A number of other firms like Microsoft, Oracle, Hewlett-Packard, Eli Lilly and others, have been keeping their profits overseas to avoid paying corporate income taxes. So Congress provided an extra-special benefit for them–a one-time rollback during which they can return all that cash to this country and pay only about one-seventh of the normal tax rates. (Common Dreams)

Some of the language in this bill would take a combination linguist and anthropologist to decipher. One section contains some legalese that hands a multimillion dollar gift to Home Depot for importing ceiling fans made by near-slave labor in China.

Another clause, in tiny, tiny type, awards a $27 million tax break to foreigners who bet at our horse and dog tracks. And there are others, such as a tax credit for clean-fuel vehicles, the ability to deduct sales taxes from returns in lieu of state and local income taxes; reduced corporate income tax rates for domestic production; a lower corporate income tax rate for small corporations; job creation tax incentives for manufacturers, small businesses and farmers; several provisions for Subchapter S corporations; and there’s even a repeal of excise taxes on fishing tackle boxes. Not all of these things are bad, but it takes a sharp eye and an alert mind to separate the wheat from the chaff.

Lately, we’ve been seeing and hearing U.S. Rep. Don Manzullo (R-16) in a series of photo-ops and tv commercials presenting awards and grants to local small business and touting his efforts on their behalf.

So how did Manzullo vote on this pork barrel pariah? Why, he voted for it, of course. So did the esteemed U.S. Rep. Dennis Hastert. In the Senate, Dick Durbin voted against it while Sen. Peter Fitzgerald gave a true Republican vote in favor.

Interestingly, the Democratic national ticket—senators John Kerry and John Edwards—did not vote on this legislation. Also not voting were: Sen. Bob Graham (D-Fla.), Sen. John McCain (R-Ariz.), Sen. Saxby Chambliss (R-Ga.), Sen. Fritz Hollings (D-S.C.), Sen. Arlen Spector (R-Pa.), and Sen. John E. Sununu (R-N.H.), Sen. Herb Kohl (D-Wis.), voted “present.”
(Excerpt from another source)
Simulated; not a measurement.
{"formula": "Y4FeAg", "space_group": "C2/c", "property": "relaxed structure and formation energy", "method": {"name": "r²SCAN", "program": "dft", "known_error": "On magnetic metals in our tests, it missed measured formation enthalpies by 0.08 eV per atom and volumes by 2% on average. Its competing phases and elements may have used any of our builds. Put on one zero, their energies agreed within 0.13 meV per atom in nine of ten, but about one magnetic run in fifty ended in another state."}, "notes": ["A learned potential took the relaxation's first steps, and DFT finished it. No distortion of lower symmetry was looked for, except any that an order of spins or orbitals brings, so the crystal may be unstable against one.", "The hull is built from a list of measured and predicted phases of these elements, in the same method. Most of those were relaxed by a learned potential and then loosely by DFT, which in a few left the potential's cell as it was.", "In our tests the cohesive energies of 22 transition metals missed by 0.4 eV per atom on average, and a compound carries its elements' errors in proportion.", "The states at the Fermi level are averaged over about 0.1 eV.", "A label such as Y1 counts that element's sites, in the structure's order.", "The formation energy is relative to hcp Y (ferromagnetic in r²SCAN, unlike the real metal; the moments lower that metal by about 40 meV per Y atom), ferromagnetic bcc Fe and fcc Ag.", "Our list of phases has no other structure of this formula, so none was compared.", "r²SCAN puts the magnetic metals Cr, Fe and Co too low in energy beside many of their compounds, so one that has been made can seem unstable, most of all where that element is among its competing phases. In our tests, the formation energies of CoSb, Co₂P, Zr₂Co, HfCo₂, FeGe, FeSi and Cr₃Si lay about 0.1 to 0.2 eV per atom above measured ones, but those of Pt's alloys with Cr or Fe (CrPt₃, FePt, FePt₃ and Fe₃Pt) lay about as far below.", "r²SCAN can give a metal moments that are too large, or that the real one lacks, and can choose the wrong order."], "values": {"formation_energy_eV_per_atom": -0.019, "energy_above_hull_meV_per_atom": 95, "cohesive_energy_eV_per_atom": 4.02, "band_gap_eV": 0.0, "states_at_fermi_level_per_eV_per_atom": 0.93, "unenhanced_sommerfeld_coefficient_mJ_per_K2_per_mol_of_atoms": 2.19, "density_g_per_cm3": 5.41, "volume_Å3_per_atom": 26.56, "magnetic_order": "antiferromagnetic", "kind_of_order_is_decided_in_this_method": true, "net_moment_μB_per_formula_unit": 0.0, "dimensions_of_bonding": 3, "is_polar": false, "nearest_neighbours_Å": {"Y–Fe": 2.79, "Y–Ag": 3.05}, "neighbours": {"Y1": "2 Fe at 2.79 and 2.83 Å, 2 Ag at 3.05 and 3.36 Å and 8 Y at 3.30 to 3.82 Å", "Y2": "2 Fe at 2.96 and 3.06 Å, 2 Ag at 3.15 and 3.16 Å and 8 Y at 3.43 to 3.82 Å", "Fe": "8 Y at 2.79 to 3.06 Å and 2 Fe at 3.09 Å", "Ag": "8 Y at 3.05 to 3.36 Å"}, "lowest_mixture_of_other_formulas": [{"formula": "Y2Ag", "space_group": "Pnma", "share_of_atoms": 0.5, "formation_energy_eV_per_atom": -0.221, "structure_is_by_analogy": true}, {"formula": "Y", "share_of_atoms": 0.29}, {"formula": "Y6Fe23", "space_group": "Fm-3m", "share_of_atoms": 0.21, "formation_energy_eV_per_atom": -0.017, "structure_is_from": "the Materials Project"}], "energy_above_that_mixture_meV_per_atom": 95}, "structure": {"cell": {"a": 8.52, "b": 12.562, "c": 6.171, "beta": 105.17}, "sites": [["Y", "8f", 0.1009, 0.1746, 0.0386], ["Y", "8f", 0.2106, 0.421, 0.4093], ["Fe", "4e", 0, 0.0014, 0.25], ["Ag", "4e", 0, 0.6268, 0.25]], "relaxed_in": "r²SCAN", "before_relaxation": {"source": "a calculated one from the Alexandria database", "space_group": "C2/c", "cell": {"a": 8.504, "b": 12.358, "c": 6.136, "beta": 105.32}, "sites": [["Y", "8f", 0.102, 0.166, 0.0375], ["Y", "8f", 0.2104, 0.4197, 0.4085], ["Fe", "4e", 0, 0.0018, 0.25], ["Ag", "4e", 0, 0.6288, 0.25]]}}, "run_times": {"relaxation_and_ground_state": ["The learned potential PET-OMat, first guess at the structure, which DFT may not use (12 atoms): 7 s on 4 vCPUs (Intel Xeon).", "r²SCAN single point (12 atoms, 30 k-points, spin-polarised): 36 s on 4 vCPUs (AMD EPYC).", "r²SCAN single point, 20 runs: from 10 s (12 atoms, 160 k-points, light settings) to 2.9 min (24 atoms, 80 k-points, spin-polarised, light settings) on 16 vCPUs (AMD EPYC), summing to 21 min.", "r²SCAN relaxation, 2 runs (spin-polarised): 69 s (12 atoms, 150 k-points, 8 steps) and 78 s (24 atoms, 60 k-points, 7 steps) on 16 vCPUs.", "r²SCAN single point, 4 runs (12 atoms, spin-polarised, light settings): from 35 s to 3.4 min (both of those: 150 k-points) on 16 vCPUs, summing to 6.9 min.", "r²SCAN single point with band energies (24 atoms, 144 k-points, bands at 135 k-points, spin-polarised): 2.2 min on 16 vCPUs (Intel Xeon).", "Together these used 8.8 vCPU-hours."]}}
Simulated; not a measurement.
{"formula": "Pb5Ge3O11", "space_group": "P3", "property": "refractive index and optical absorption", "method": {"name": "r²SCAN by independent particles, moved to HSE06's gap, without excitons, local fields, phonons or spin–orbit coupling", "program": "dft", "known_error": "In our tests on 54 crystals with direct gaps over 1.2 eV, it missed the refractive index measured below the gap by 3% on average, while Abbe numbers were about a quarter too high, and absorption near the edge was often only half the measured."}, "notes": ["If p, d or f levels of Pb form a band edge, spin–orbit coupling mixes them, which can brighten a weak or forbidden transition, though not one that parity forbids, and can shrink the spread between polarisations.", "The onsets share the error of HSE06's gap. In our tests on 31 oxides and halides of Zn, Cd, Ga, In, Ge, Sn or Sb, HSE06's gap was nearly always narrower than the measured one, by 0.55 eV on average.", "The remaining notes are on the crystal's structure and ground state.", "The gap in r²SCAN is typically 20 to 30% too narrow, by our tests.", "With spin–orbit coupling a gap in r²SCAN is usually too narrow, so it needn't be nearer the real one than the gap without."], "caution": "Some of these results are doubtful; see the notes after them.", "structure": {"cell": {"a": 10.283, "c": 10.727}, "sites": [["Pb", "1a", 0, 0, 0], ["Pb", "1a", 0, 0, 0.3275], ["Pb", "1a", 0, 0, 0.6495], ["Pb", "1b", "1/3", "2/3", 0.3256], ["Pb", "1b", "1/3", "2/3", 0.6676], ["Pb", "1b", "1/3", "2/3", 0.9912], ["Pb", "3d", 0.3965, 0.0599, 0.5103], ["Pb", "3d", 0.408, 0.0804, 0.1437], ["Pb", "3d", 0.4119, 0.3394, 0.8488], ["Ge", "3d", 0.0556, 0.7165, 0.1695], ["Ge", "3d", 0.0529, 0.3274, 0.8325], ["Ge", "3d", 0.0645, 0.7091, 0.4728], ["O", "3d", 0.023, 0.6235, 0.3193], ["O", "3d", 0.0837, 0.8319, 0.8683], ["O", "3d", 0.1522, 0.5252, 0.8315], ["O", "3d", 0.1678, 0.4183, 0.1575], ["O", "3d", 0.1684, 0.1649, 0.4898], ["O", "3d", 0.1922, 0.1441, 0.1606], ["O", "3d", 0.1948, 0.4587, 0.4748], ["O", "3d", 0.2872, 0.0376, 0.6911], ["O", "3d", 0.3559, 0.094, 0.943], ["O", "3d", 0.4296, 0.4208, 0.0603], ["O", "3d", 0.4339, 0.4288, 0.5833]], "relaxed_in": "r²SCAN", "starting_structure": "a measured one from the Crystallography Open Database"}, "values": {"refractive_index_at_long_wavelengths": 2.05, "electronic_permittivity": 4.19, "refractive_index_at_589_nm": 2.11, "refractive_index_at_589_nm_by_polarisation": {"across c": 2.11, "along c": 2.12}, "birefringence_at_long_wavelengths": 0.012, "birefringence_at_589_nm": 0.013, "abbe_number": 21, "onset_of_direct_absorption_at_1_per_μm_eV": 3.59, "onset_above_band_gap_eV": 0.06, "onset_of_direct_absorption_at_10_per_μm_eV": 4.6, "direct_absorption_at_589_nm_per_μm": 0, "efficiency_of_an_ideal_solar_cell_0.5_μm_thick_by_direct_absorption_percent": 0.7}, "measured": ["Measured: refractive index 2.142 (mean index).", "Measured: refractive index 2.116 (single crystal, at 633 nm, in the basal plane).", "Measured: refractive index 2.12 (at 632.8 nm, in the basal plane)."], "ground_state": {"method": "r²SCAN", "program": "dft", "energy_above_hull_meV_per_atom": 0, "magnetic_order": "none"}, "notes_on_the_results": {"notes": ["Every transition is moved up by 0.69 eV, which makes the least direct gap 3.59 eV, as in HSE06. The band gap in HSE06 is 3.53 eV, and without phonons nothing is absorbed between the two.", "The transition across r²SCAN's least direct gap, at L, is weak: its Kane energy 2|p|²/m is 0.09 eV, as a mean over polarisations (0.14 across c and 0.01 along c). The first transition at that point whose mean Kane energy is 1 eV or more lies 1.39 eV higher.", "Some polarisation reaches 1 per μm at 3.59 eV, and at 4.17 eV all of them do, a spread of 0.59 eV. By axis, it is first reached at 3.59 eV across c and 4.17 eV along c. In between, the strongest absorption falls back to 1.3 per μm, at 3.84 eV.", "Up to 11 eV, the mean ε₂, smoothed by 0.1 eV, has a peak of 5.4 at 6.6 eV.", "Spin–orbit coupling, which is left out, narrows the least direct gap by 0.16 eV, and may move the onsets by as much.", "The remaining notes are on the crystal's structure and ground state.", "The ground state's band edges weren't searched for again with spin–orbit coupling, so its gap with that may be too wide."]}, "run_times": {"this_property": ["HSE06 single point with band energies, 2 runs (57 atoms, 9 k-points): 73 s (bands at 1 k-point) and 2.4 min (bands at 3 k-points) on 32 vCPUs (Intel Xeon).", "r²SCAN single point with independent-particle optics (57 atoms, 18 k-points, 463 bands, k·p interpolation between the k-points): 2.1 min on 16 vCPUs (Intel Xeon).", "r²SCAN single point with independent-particle optics (57 atoms, 18 k-points, 1 k-point for the optics, 96 empty bands): 30 s on 16 vCPUs (AMD EPYC).", "Together these used 2.6 vCPU-hours."]}}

The final tally on the House version of this bill was 69 yes, 17 no. When the compromise form of the bill cleared the conference committee and hit the floor for a roll call vote, the outcome was: 280 yeas, 141 nays and 12 abstentions. (Clerk of the House)

Veteran journalist Bill Moyers observed: “In time of war, terror and soaring deficits, you would think the governing class would be asking these corporate aristocrats to make a little patriotic sacrifice like that asked of single mothers or our men and women in Iraq. Instead, they’re allowed to pass their share of the burden to workers and children not yet born.

“At the least, they ought to be required to remove the flag from their lapels and replace it with the icon they most revere–the dollar sign,” Moyers said.